By the way, try using the version of Konqueror that comes with KDE4 (must be 4.something, I guess). That one uses WebKit, supposedly one of the most standards compliant rendering engine out there. Or install Safari on Windows and take the test.
Firefox 3 Beta 3 gets 58/100. Ugh. Opera 46/100. Ugh-er.
March 6th, 2008 at 6:49 pm
“Moreover, even though Microsoft said in a press release that IE8 will pass the Acid2 test, it doesn’t. It clearly fails even the Acid2 test.”
Huh? What are you talking about?

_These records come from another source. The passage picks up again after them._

Computed values

Mo3PdPtN (P213) was studied in r2SCAN, where its bare Drude plasma energy equals 1.36 eV, its position of the lowest plasmon resonance equals 20.38 eV, its total solar absorptance of an opaque surface equals 34 %, its daylight transmission at 10 nm thickness equals 10 % and its mean interband ε″ (800–2500 nm) equals 69.
YSc2Se4 (Cmcm) was studied in r2SCAN, where its bare Drude plasma energy equals 2.10 eV, its smallest principal Drude plasma energy ħω_p equals 1.37 eV, its position of the lowest plasmon resonance equals 18.10 eV, its total solar absorptance of an opaque surface equals 73 %, its daylight transmission at 10 nm thickness equals 82 % and its hyperbolic bandwidth equals 0.17 eV.
Within r2SCAN, Rb2AcTa2O7 (I4/mmm) is found to have a bare Drude plasma energy of 2.53 eV, a smallest principal Drude plasma energy ħω_p of 0.05 eV, a position of the lowest plasmon resonance of 1.66 eV, an interband absorption onset energy of 0.65 eV, an above-plasmon transparency window width of 3.63 eV and a total solar absorptance of an opaque surface of 74 %.
Within r2SCAN, Y6Ge2Se3S (C2/m) is found to have a bare Drude plasma energy of 3.93 eV, a smallest principal Drude plasma energy ħω_p of 3.68 eV, a position of the lowest plasmon resonance of 16.41 eV, a total solar absorptance of an opaque surface of 61 %, a daylight transmission at 10 nm thickness of 48 % and a hyperbolic bandwidth of 0.00 eV.
Within r2SCAN, Rh2PdSi2 (P4/mbm, #127) is found to have a bare Drude plasma energy of 4.60 eV, a smallest principal Drude plasma energy ħω_p of 4.07 eV, a position of the lowest plasmon resonance of 21.01 eV, a localised surface plasmon Q factor (−ε1/ε2) for 633 nm light of 0.36, a total solar absorptance of an opaque surface of 45 % and a daylight transmission at 10 nm thickness of 43 %.
YAg5Al2 (Immm) was studied in r2SCAN, where its bare Drude plasma energy equals 5.49 eV, its smallest principal Drude plasma energy ħω_p equals 4.94 eV, its position of the lowest plasmon resonance equals 10.31 eV, its localised surface plasmon Q factor (−ε1/ε2) for 633 nm light equals 1.1, its total solar absorptance of an opaque surface equals 31 % and its daylight transmission at 10 nm thickness equals 43 %.
Within r2SCAN, delta′-niobium nitride is found to have a bare Drude plasma energy of 3.10 eV, a smallest principal Drude plasma energy ħω_p of 2.91 eV, a position of the lowest plasmon resonance of 12.36 eV, an interband absorption onset energy of 0.59 eV, a total solar absorptance of an opaque surface of 56 % and a daylight transmission at 10 nm thickness of 24 %. In experiments on NbN (Fm-3m), the plasma energy is 10.6 eV (film, ellipsometry).
SrMgZn2 (Pnma, #62) was studied in r2SCAN, where its bare Drude plasma energy equals 4.05 eV, its smallest principal Drude plasma energy ħω_p equals 3.31 eV, its position of the lowest plasmon resonance equals 10.42 eV, its localised surface plasmon Q factor (−ε1/ε2) for 633 nm light equals 1.4, its total solar absorptance of an opaque surface equals 26 % and its daylight transmission at 10 nm thickness equals 40 %.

IE8 Beta 1 passes Acid2. Are you perhaps running the Acid2 test off of http://acid2.acidtests.org/ , instead of the correct URL, http://www.webstandards.org/files/acid2/test.html ? The former site has an error in the HTML that causes the test to fail. Microsoft discusses it here:
http://blogs.msdn.com/ie/archive/2008/03/05/why-isn-t-ie8-passing-acid2.aspx
March 6th, 2008 at 7:00 pm
@Warren
But if it’s failing — for whatever reason, cross-domain or not — you should fallback. Hence the current behaviour is still a bug.
(BTW why would it be a cross-domain problem? This should be exactly the same as an iframe, which can cross domains fine.)
It’s a comment posted on the MSDN blog you linked to.